ASSIGNMENT:
According to the thread on default partition size below, which version of Spark is being used?

EXTRACTED TEXT:
BEGIN

Why my default partition size is set to 52 ?

2014-12-05 Thread Jaonary Rabarisoa
Hi all,

I'm trying to run some spark job with spark-shell. What I want to do is
just to count the number of lines in a file.
I start the spark-shell with the default argument i.e just with
./bin/spark-shell.

Load the text file with sc.textFile(path) and then call count on my data.

When I do this, my data is always split in 52 partitions. I don't
understand why since I run it on a local machine with 8 cores and the
sc.defaultParallelism gives me 8.

Even, if I load the file with sc.textFile(path,8), I always get
data.partitions.size = 52

I use spark 1.1.1.


Any ideas ?



Cheers,

Jao


Re: Why my default partition size is set to 52 ?

2014-12-05 Thread Sean Owen
How big is your file? it's probably of a size that the Hadoop
InputFormat would make 52 splits for it. Data drives partitions, not
processing resource. Really, 8 splits is the minimum parallelism you
want. Several times your # of cores is better.

On Fri, Dec 5, 2014 at 8:51 AM, Jaonary Rabarisoa jaon...@gmail.com wrote:
 Hi all,

 I'm trying to run some spark job with spark-shell. What I want to do is just
 to count the number of lines in a file.
 I start the spark-shell with the default argument i.e just with
 ./bin/spark-shell.

 Load the text file with sc.textFile(path) and then call count on my data.

 When I do this, my data is always split in 52 partitions. I don't understand
 why since I run it on a local machine with 8 cores and the
 sc.defaultParallelism gives me 8.

 Even, if I load the file with sc.textFile(path,8), I always get
 data.partitions.size = 52

 I use spark 1.1.1.

END

GIVEN DATA:

BEGIN

Relaxed structures from a DFT study of an O vacancy in amorphous InGaZnO4 of low density (5.53 g/cm³)

They can include metastable forms and reference structures, such as a clean host or a free molecule. Learned potentials proposed many of the starting structures, and made any amorphous part.

A periodic cell (Ga24In24O95Zn24, charge +2), relaxed in HSE06:
167
Lattice="13.0894 0 0 0 13.0894 0 0 0 13.0894" pbc="T T T"
O 7.791 1.963 0.038
In 1.345 7.479 0.002
Ga 4.097 0.777 0.1
Ga 9.509 2.427 0.073
O 9.776 6.863 0.246
O 8.128 9.536 0.206
O 9.494 4.282 0.278
In 0.98 13.068 0.336
In 9.793 10.846 0.354
O 11.735 12.045 0.392
O 1.779 3.481 0.518
O 4.771 2.459 0.594
In 12.96 10.222 0.595
Zn 11.446 7.575 0.875
O 4.296 10.393 0.878
O 13.081 6.208 1.054
O 5.5 7.981 1.127
Zn 5.782 11.639 1.055
Ga 6.526 2.033 1.241
O 2.894 0.095 1.301
Zn 2.555 10.733 1.415
O 10.546 1.88 1.491
O 1.371 8.881 1.471
Zn 7.352 8.61 1.638
O 11.221 9.471 1.58
O 0.202 1.093 1.873
O 6.022 0.371 1.975
Ga 1.118 2.658 2.026
In 9.267 5.611 1.961
O 9.312 12.066 1.978
O 4.273 5.348 2.127
O 0.861 11.466 2.064
In 11.184 0.043 2.249
Zn 4.23 3.443 2.231
Ga 5.676 6.505 2.218
O 7.505 6.656 2.272
O 6.593 10.45 2.401
Zn 4.777 9.333 2.517
O 6.263 3.188 2.7
O 12.831 3.72 2.737
Ga 11.133 2.897 2.909
O 10.952 6.809 2.882
In 12.869 5.771 3.062
Ga 8.059 11.342 3.076
Zn 2.715 0.384 3.233
O 2.636 2.459 3.16
O 9.906 4.157 3.363
Zn 1.61 8.669 3.376
O 3.114 9.883 3.389
Zn 3.273 6.129 3.586
In 11.071 9.742 3.635
O 4.821 7.471 3.725
O 8.983 9.914 3.746
Ga 5.827 0.244 3.761
Ga 0.37 11.492 3.805
O 11.657 11.735 3.758
O 1.494 6.783 3.95
O 11.265 1.417 4.005
O 7.399 12.534 4.322
O 4.221 12.707 4.259
Ga 6.66 3.117 4.462
O 0.229 9.694 4.47
O 1.627 12.447 4.68
Ga 10.724 6.76 4.758
O 5.641 1.671 5.01
O 3.391 4.74 4.963
O 8.214 2.39 5.112
Zn 2.686 2.987 5.06
O 12.249 5.795 5.103
In 3.504 10.932 5.104
O 7.339 7.863 5.176
O 9.223 5.949 5.287
Ga 5.545 8.21 5.254
O 10.522 8.514 5.301
Ga 8.68 9.078 5.343
O 6.411 4.673 5.406
O 5.339 9.986 5.488
In 9.426 3.966 5.553
Ga 11.381 1.333 5.819
Zn 0.901 6.397 5.844
In 8.111 0.488 5.941
Ga 4.758 5.109 6.06
O 11.082 3.121 6.29
Ga 0.711 9.706 6.326
O 2.747 1.718 6.402
In 7.553 6.238 6.51
O 2.524 9.706 6.514
O 10.019 0.335 6.576
In 4.576 0.778 6.574
O 5.236 6.884 6.574
O 8.27 10.14 6.732
In 1.427 13.073 6.726
O 12.889 1.223 6.813
O 0.368 7.992 6.941
Zn 6.451 10.685 6.942
O 13.069 11.235 7.039
O 3.44 12.17 6.96
O 1.133 4.909 7.089
O 6.493 12.772 7.083
In 12.349 4.217 7.392
O 8.527 4.552 7.568
O 4.369 4.69 7.783
O 11.317 5.974 7.907
Ga 12.015 7.644 7.993
O 8.337 7.363 8.053
Zn 8.954 9.232 8.306
In 3.464 10.605 8.325
Zn 2.437 4.512 8.387
Zn 4.592 6.622 8.409
O 5.35 9.753 8.357
Zn 9.659 0.383 8.542
O 10.988 9.076 8.514
In 11.559 11.276 8.465
O 4.99 1.394 8.664
O 8.072 1.465 8.676
Ga 6.579 0.419 8.848
Zn 12.873 1.328 8.845
O 9.489 11.461 8.791
O 1.407 0.19 8.902
In 9.497 5.944 8.945
Zn 8.072 3.367 9.114
O 12.301 3.162 9.218
Zn 4.891 3.385 9.194
Zn 1.683 8.085 9.223
O 11.383 0.207 9.344
O 2.809 6.535 9.268
O 1.915 9.911 9.429
O 2.99 3.221 9.681
O 12.951 7.523 9.656
In 3.04 1.126 9.788
O 6.482 4.108 9.9
Ga 6.038 8.927 9.853
O 5.579 7.124 9.982
O 7.843 9.244 10.088
O 3.581 12.08 10.059
O 6.644 12.151 10.051
O 9.569 4.258 10.308
O 12.385 10.895 10.354
In 8.519 11.196 10.587
In 1.278 11.611 10.564
Ga 11.191 3.336 10.669
Zn 12.756 6.003 10.727
O 10.21 6.917 10.705
In 11.662 8.934 10.676
Ga 6.169 5.57 10.947
Ga 5.102 11.677 11.036
Ga 3.146 6.252 11.101
O 5.302 9.865 11.249
O 0.344 0.309 11.486
In 11.369 13.014 11.486
O 4.43 5.043 11.603
O 10.042 9.745 11.577
O 10.631 1.958 11.715
O 11.921 4.669 11.736
O 1.409 5.796 11.685
O 7.727 6.198 11.677
O 3.141 1.484 11.801
In 8.677 8.136 11.849
Ga 9.56 5.479 11.952
O 9.43 12.361 11.953
O 3.103 7.81 12.059
Zn 3.384 3.391 12.261
O 12.64 8.445 12.464
O 5.317 12.658 12.548
O 1.477 11.118 12.603
Zn 4.519 8.899 12.752
Zn 0.362 4.579 12.979

A periodic cell (Ga24In24O95Zn24, charge +2), relaxed in r2SCAN:
167
Lattice="13.0894 0 0 0 13.0894 0 0 0 13.0894" pbc="T T T"
Zn 3.627 4.032 0.144
Ga 9.541 2.41 0.196
O 9.783 6.821 0.235
O 7.997 9.308 0.154
Zn 7.5 12.949 0.168
Ga 4.351 0.687 0.329
O 7.801 1.827 0.316
O 9.444 4.231 0.329
O 11.423 12.01 0.334
In 9.623 10.678 0.354
O 1.746 3.601 0.547
In 12.908 10.401 0.491
O 4.79 2.504 0.561
Zn 11.41 7.618 0.842
O 13.011 6.315 0.965
O 5.153 7.969 0.951
O 1.493 9.119 1.248
Ga 6.428 2.333 1.403
O 3.071 12.935 1.437
O 0.301 1.212 1.499
O 11.171 9.511 1.51
Zn 2.426 11.047 1.462
O 10.506 1.79 1.628
Zn 7.219 8.412 1.58
O 8.435 11.926 1.556
O 4.076 5.214 1.813
O 5.942 0.602 1.961
In 9.234 5.641 1.965
Ga 5.453 6.378 1.969
O 7.293 6.485 1.994
In 11.69 0.113 2.146
Ga 1.133 2.755 2.057
O 0.589 11.609 2.091
Zn 4.633 9.185 2.414
O 12.756 3.769 2.618
O 6.171 3.457 2.828
O 6.435 9.755 2.797
Zn 4.106 3.567 2.918
O 10.92 6.838 2.902
Ga 11.107 2.919 2.982
In 12.89 5.814 2.99
Ga 7.7 11.071 2.969
O 2.573 2.367 3.124
Zn 1.584 8.752 3.146
O 3.121 10.069 3.138
Zn 2.715 0.463 3.358
O 9.889 4.207 3.409
O 4.834 7.374 3.55
O 1.481 6.904 3.605
In 11.12 9.773 3.56
Ga 5.784 0.253 3.697
O 9.055 10.057 3.665
O 11.577 11.813 3.765
Zn 3.225 6.247 3.894
Ga 0.304 11.506 3.886
O 11.608 1.45 3.995
O 7.204 12.29 4.327
O 0.271 9.691 4.41
O 4.228 12.743 4.361
Ga 6.637 3.244 4.585
O 3.721 4.479 4.631
O 1.641 12.382 4.71
Ga 10.898 6.802 4.805
O 7.593 7.732 4.856
Ga 5.834 8.179 4.907
O 5.824 1.624 5.033
O 8.278 2.465 4.962
O 12.44 5.835 5.075
In 3.48 10.91 5.064
O 10.63 8.59 5.236
Ga 8.797 9.051 5.183
O 6.428 4.771 5.52
O 5.267 9.839 5.475
In 9.457 4.009 5.619
O 9.513 6.024 5.626
In 8.043 0.569 5.739
Ga 11.416 1.297 5.815
Zn 2.649 3.441 5.929
Zn 1.117 6.371 5.869
O 3.052 6.641 6.012
Ga 4.651 5.403 6.059
O 2.679 1.619 6.308
O 11.123 3.09 6.263
Ga 0.701 9.624 6.307
Zn 6.6 10.935 6.292
O 9.945 0.341 6.438
In 4.536 0.8 6.51
In 7.589 6.285 6.527
O 5.546 7.054 6.459
O 2.544 9.618 6.471
O 8.208 10.006 6.593
O 0.276 7.929 6.813
In 1.401 13.069 6.769
O 1.26 4.539 6.917
O 3.445 12.121 6.929
O 12.813 1.154 6.977
O 13.077 11.179 7.013
O 6.516 12.774 6.984
Zn 3.818 8.046 7.077
O 4.143 4.191 7.326
In 12.474 3.976 7.464
O 8.575 4.491 7.601
O 8.441 7.318 8.09
Ga 12.179 7.583 8.106
Zn 8.928 9.197 8.21
O 11.657 5.801 8.266
Zn 9.598 0.322 8.392
Zn 2.529 4.7 8.431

END

TASK RESULT:
Spark 1.1.1